Confusion abounded through late 2016, as employers’ reacted to the third provision of the ruling whereby “An employer may not retaliate against employees for reporting work-related injuries or illnesses.” The guidance Memorandum published by OSHA in October 2016 attempted to clarify the post-accident testing policy in the anti-retaliation provisions, but lead many employers to conclude that across-the-board post-accident drug testing was prohibited. However, this was and is not the case.

Unfortunately, the confusion will not be quickly resolved. In January 2017, a new administration assumed leadership of the federal government with probable repeals to recent rules under the previous administration. In January, a cease and desist order was signed preventing implementation of new rules until the new administration would have a chance to review. 

In such interesting times, how should Employers, Human Resource Representatives and Safety Officers proceed? To answer this quandary, a clear understanding of the current ruling and an awareness of the situation as it develops will be essential for companies. Employers, employees, and the public will need to monitor developments for implementation dates of the current ruling or for changes to that rule all together. With such uncertainty expected, a prudent employer’s response may be to delay policy changes with regard to post accident drug testing. Reviewing current post accident drug screening policy in light of the new rule may also prove beneficial to be best prepared to respond to any possible outcome of OSHA’s Regulation of May 2016 on Recording and Reporting Occupational Injuries and Illnesses (29CFR 1904).

Let’s proceed with some background. Each year, millions of workers suffer serious injuries and illnesses on the job. In 2013, OSHA proposed a rule to improve tracking of workplace injuries and illnesses through electronic collection of the OSHA LOG. The Recording and Reporting Occupational Injuries and Illnesses Rule, which passed in May 2016, outlined requirements of employers for the electronic submission of injury and illness reports. It did something else, as well. 
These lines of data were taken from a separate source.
Calculated properties

compound	symmetry	case	measured	functional	remark	result
Cu2SnS3	Cc	-	-	r2SCAN0	-	calculated band gap 1.70 eV
zirconium triselenide (ZrSe3)	P21/m	-	a = 5.411, b = 3.749, c = 9.44 Å (on the paper's own axes)	revTPSS	-	lattice constant a 5.437 Å; lattice constant b 3.746 Å; lattice constant c 9.748 Å; cell angle β 97.33 degrees
neodymium aluminate (NdAlO3)	R-3c	-	static permittivity = 22.5 (rhombohedral, microwave frequencies)	hybrid DFT (HSE06)	-	static permittivity 23.9
MgAgAs-type PdErSb	-	-	-	vdW-DF2	-	elastic constant C33 107 GPa; elastic constant C44 37.0 GPa; elastic constant C66 37.0 GPa
KV2O4(IO3)3	Ima2	on the r2SCAN structure	-	B3LYP	-	calculated band gap 3.15 eV
NaMnF3	Pnma	-	a = 5.747, b = 8.004, c = 5.548 Å (diffraction, on the paper's own axes)	PBE+D3	-	lattice constant a 5.778 Å; lattice constant b 8.022 Å; lattice constant c 5.546 Å
tetragonal cesium superoxide	-	-	formation enthalpy = -286.2 kJ/mol (single crystal, 298 K)	BEEF-vdW	-	energy of formation -0.94 eV/atom
clinopyroxene calcium magnesium metasilicate	-	-	-	AM05	-	elastic constant C33 254 GPa; elastic constant C44 74.0 GPa; elastic constant C66 64.9 GPa
CoZr2	I4/mcm	-	-	revPBE+D3	-	net moment 0.00 μB/atom
orthorhombic Ba2SiO4	Pnma	-	-	DFT (PBEsol)	-	calculated band gap 4.88 eV
Be4Si2O9H2	Cmc21	-	-	r2SCAN+D4	-	energy of formation -2.71 eV/atom
cubic gallium arsenide	-	at the r2SCAN+D4 geometry	refractive index = 3.3 (zincblende, 300 K)	DFT (r2SCAN)	of the electrons alone, at long wavelengths	refractive index 3.38; birefringence 0.000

While the final rule would modernize a current system by making data available electronically for public review, the data could be judged unreliable if employees did not feel free to report injuries or illnesses without fear of retaliation. The rule then, additionally made provisions to ensure that reporting would not be deterred. Guidance Memo in October 2016 provided additional direction on the Anti-Retaliation Rule, particularly regarding post-Incident Drug Testing. 
 
It identified what is not allowed: 
  • Blanket post-injury drug testing policies deter proper reporting and are prohibited.
  • Post injury drug testing may not be used as a form of discipline.
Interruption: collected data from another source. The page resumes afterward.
Simulation summary

Formula, Symmetry, System, Theory, Remark, Result, experimental value
Ni5Al, Pmmn, -, HSEsol, -, density of states within about 0.4 eV of the Fermi level 0.399 states/eV per atom; spin polarisation near the Fermi level -31.96 %; largest spin moment on one atom 0.783 μB, -
boron disulfide, P21/c, "Si-for-B substitution (SiB) (site 1 of 2), site fraction 1/16", PBE0, -, theoretical widest gap near the Fermi level 1.868 eV; theoretical gap between filled and empty levels 1.642 eV; net spin moment of the cell 1 μB; largest spin moment on one atom 0.147 μB, -
La2ZrPd9, P4/mmm, "neutral La vacancy defect (VLa), vs. pure elements, 24 atoms/cell", vdW-DF-cx, doubtful: it includes the strain energy of another functional's geometry, formation energy 5.56 eV, -
Pt3Cu2Al10, I4/mmm, "Zn-for-Cu substitution (ZnCu), site fraction 1/4", HISS, -, density of states within about 0.4 eV of the Fermi level 0.300 states/eV per atom, -
Rb2MgCl2I2, I4/mmm, "(100) surface, 7.6 Å film", HISS+SOC, -, electron affinity 1.79 eV, -
Ti4CrAlC2, P-6m2, "(11-20) slab, thickness t = 7.5 Å", r²SCAN, "doubtful: the cells may be in different spin or electronic states, so their differences needn't come from the stated change", surface energy 2.24 J/m2, -
Zr4AlN2, Cmcm, "neutral O interstitial, 28-atom cell", HSEsol, -, density of states within about 0.4 eV of the Fermi level 0.305 states/eV per atom, -
Sc3RuCoGa4, P3, "Al substituting for Ga (4-fold site), 1 in 12", HSE, -, substitution energy -0.01 eV, -
Sn3Ge7Si2, P3m1, "neutral Ge-on-Sn antisite defect (GeSn) (next to 1 Si and 3 Sn), 36-atom supercell", vdW-DF-cx, doubtful, density of states within about 0.4 eV of the Fermi level 0.131 states/eV per atom, -
HfTa2Nb2, R-3m, -, MGGAC, -, density of states within about 0.4 eV of the Fermi level 1.293 states/eV per atom, -
vanadium, Fd-3m, -, HSE, -, theoretical band gap 0.00 eV, "V (Im-3m): band gap 0 eV (a metal, no gap)"
Cs3Rb3Bi2, P3m1, "(11-20) slab, thickness t = 16.1 Å", GGA-PBEsol, doubtful, work function 2.21 eV, -
FePtCu, Imm2, "(110) surface, 8.6 Å film", HISS, -, net magnetic moment 1.21 μB/atom, -
CuAgMnSiS4, I-4, -, LDA+U+SOC, -, net magnetic moment 0.62 μB/atom, -
GeCu2O4, C2/c, "Fe-for-Cu substitution (FeCu), site fraction 1/8", r²SCAN, -, lattice constant a 7.966 Å; lattice constant b 7.957 Å; lattice constant c 6.189 Å; mean distance from the doped site to its 4 nearest neighbours 2.000 Å; change in volume per atom -1.860 %, -
Cd2Hg2ZnTe5, I-4m2, "(100) slab, thickness t = 6.8 Å", r²SCAN, -, theoretical smallest direct gap 1.238 eV, -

  • Drug testing should not be routinely administered if it dissuades a reasonable employee from reporting a work-related injury due to concerns of invasion of privacy.
  • Drug testing should not be used routinely, especially in cases such as bee stings, repetitive strain injury or an injury resulting from a machine or tool malfunction. 
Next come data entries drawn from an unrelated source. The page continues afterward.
[PBEsol+DMFT] Ti4Co3Pt (C2/m, No. 12): largest long-lived d-shell local moment in the paramagnetic state = 0.421 μ_B, max. instantaneous d moment = 1.631 μ_B, m*/m_band = 1.474
[PBEsol+DMFT] Heusler Co2FeSi: largest long-lived d-shell local moment in the paramagnetic state = 2.519 μ_B, max. instantaneous d moment = 2.724 μ_B
[PBEsol+DMFT] GeSb2Te4 (R3m, No. 160), vanadium-on-Ge substitution, 1 in 4: largest long-lived d-shell local moment in the paramagnetic state = 3.179 μ_B, max. instantaneous d moment = 3.352 μ_B
[PBEsol+DMFT] D03 Mn3Si, Au-on-Si substitution, 1 in 8: largest long-lived d-shell local moment in the paramagnetic state = 2.229 μ_B, max. instantaneous d moment = 2.730 μ_B
[PBEsol+DMFT] ScFe4P2 (P4_2/mnm, No. 136), Ru-on-Fe substitution, 1 in 16: largest long-lived d-shell local moment in the paramagnetic state = 1.345 μ_B, max. instantaneous d moment = 2.127 μ_B
[PBEsol+DMFT] Mn2FeAs (F-43m, No. 216): largest long-lived d-shell local moment in the paramagnetic state = 2.789 μ_B, max. instantaneous d moment = 3.089 μ_B
[PBEsol+DMFT] Sc3PdGa2 (P4/mmm, No. 123): largest long-lived d-shell local moment in the paramagnetic state = 0.010 μ_B, max. instantaneous d moment = 0.769 μ_B, m*/m_band = 1.004
[PBEsol+DMFT] MoFe4Pt (F-43m): largest long-lived d-shell local moment in the paramagnetic state = 1.396 μ_B, max. instantaneous d moment = 2.196 μ_B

It also identified where post incident drug testing is allowed and should be used:
  • Drug test is allowed and should be “used as a tool to evaluate the root cause of workplace injuries and illnesses in appropriate circumstances.”
  • Drug test should be used where “there is a reasonable possibility that drug use by the reporting employee was a contributing factor to the reported injury or illness." 
  • Drug testing is allowed to comply with state and federal law, such as DOT mandatory post-accident testing.
  • Drug testing is allowed when required by Worker’s Compensation Law, including premium reduction policies for post-accident drug testing
  • Drug testing is allowed for pre-placement and random screening.
In thought provoking times such as ours, employers who have reviewed and reexamined their current drug screening policy will be best able to adjust to any national drug screening policy recommendations or rulings that come, with the additional awareness that occupational health stakeholders will continue to strive for improved worker’s health through sensible drug screening testing policies for workplace injuries and illnesses. May we all enjoy the interesting times in which we live.